The with(_:) copy-mutator keeps the family-tuned baseline and edits a single knob:

let result = try await model.generate(
prompt: "Once upon a time",
parameters: model.defaultGenerationParameters.with { $0.maxTokens = 64 }
)

This is the recommended call shape — you don’t lose the family-tuned sampling values just because you wanted a shorter generation.

let params = GenerationParameters(
maxTokens: 1024,
temperature: 0.0, // greedy
topP: 1.0,
repetitionPenalty: 1.05
)
let result = try await model.generate(prompt: "...", parameters: params)

Any field you don’t pass picks the GenerationParameters.init default, not the family default. Use with(_:) (#2) when you want the family-tuned baseline.

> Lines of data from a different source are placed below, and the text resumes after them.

DFT results

| Crystal | Space group | Method | Remark | Formation energy [eV per atom] | measured |
|---|---|---|---|---|---|
| ordered Hg₀.₂Zn₀.₈S | R3m, no. 160 | PW91 | - | -0.72 | - |
| TiVS₄ | P3̄m1, no. 164 | PBE | doubtful: it includes the strain energy of another functional's geometry | -1.13 | - |
| Ga₂Se₂Te | R3̄m, no. 166 | PBE+D3(BJ) | - | -0.36 | - |
| rock-salt indium(III) nitride | Fm3̄m, no. 225 | LDA | - | -0.01 | InN (P63mc): formation enthalpy = -4.8 kcal/mol (298 K) |
| InAlO₃ | R3c, no. 161 | PBEsol | - | -2.31 | - |
| NaLiTa₂O₆ | Amm2, no. 38 | WC | doubtful: it includes the strain energy of another functional's geometry | -2.65 | - |
| PtPdIn2 | C2/m | PBE | - | -0.32 | - |
| Mg₃BIn | Pm3̄m, no. 221 | MACE-MPA-0 (machine-learned potential) | - | 0.17 | - |
| BaS₃ (barium trisulfide) | P4̄2₁m, no. 113 | PBEsol | - | -1.14 | - |
| NaLaTa₂O₆ | P4/mmm, no. 123 | LDA | doubtful: it includes the strain energy of another functional's geometry | -3.11 | - |
| Ca₂TiTaO₆ | P4/mmm, no. 123 | MACE-MPA-0 (machine-learned potential) | - | -3.12 | - |
| Ag₃Cu₃Sn₂ | R3m, no. 160 | SevenNet-l3i5 (machine-learned potential) | - | 0.05 | - |
| FePt₂Ni | P4/mmm, no. 123 | r2SCAN | - | -0.30 | - |
| Li₃La | Pm3̄m, no. 221 | PET-OMat-S (machine-learned potential) | - | 0.26 | - |
| Na₃YCl₆ (sodium yttrium chloride) | R3̄, no. 148 | PBEsol | - | -2.05 | - |
| Au₂Ag₂In | P3m1, no. 156 | PBEsol | - | 0.01 | - |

Each CLI flag overrides only its corresponding GenerationParameters field; every other knob still picks up the family default. Omit all sampling flags to use the family value:

Terminal window
# Family defaults — Qwen 3 ships temperature=0.6 / top-p=0.95 / top-k=20.
# Routes through the CPU sample path (non-greedy):
ffai --model mlx-community/Qwen3-1.7B-4bit --prompt "Hello"
# Greedy fast path (GPU argmax, 4-byte readback per token, no sampling):
ffai --model mlx-community/Qwen3-1.7B-4bit --prompt "Hello" \
--temperature 0 --max-tokens 64
# Seeded non-greedy — reproducible run-to-run:
ffai --model mlx-community/Qwen3-1.7B-4bit --prompt "Hello" \
--temperature 0.7 --top-p 0.9 --seed 42 --max-tokens 64
# Full sampling pipeline:
ffai --model mlx-community/Qwen3-1.7B-4bit --prompt "Hello" \
--temperature 0.8 --top-k 40 --top-p 0.95 --min-p 0.05 \
--repetition-penalty 1.05 --seed 12345

Available flags: --temperature, --top-k, --top-p, --min-p, --repetition-penalty, --seed. Plus --max-tokens.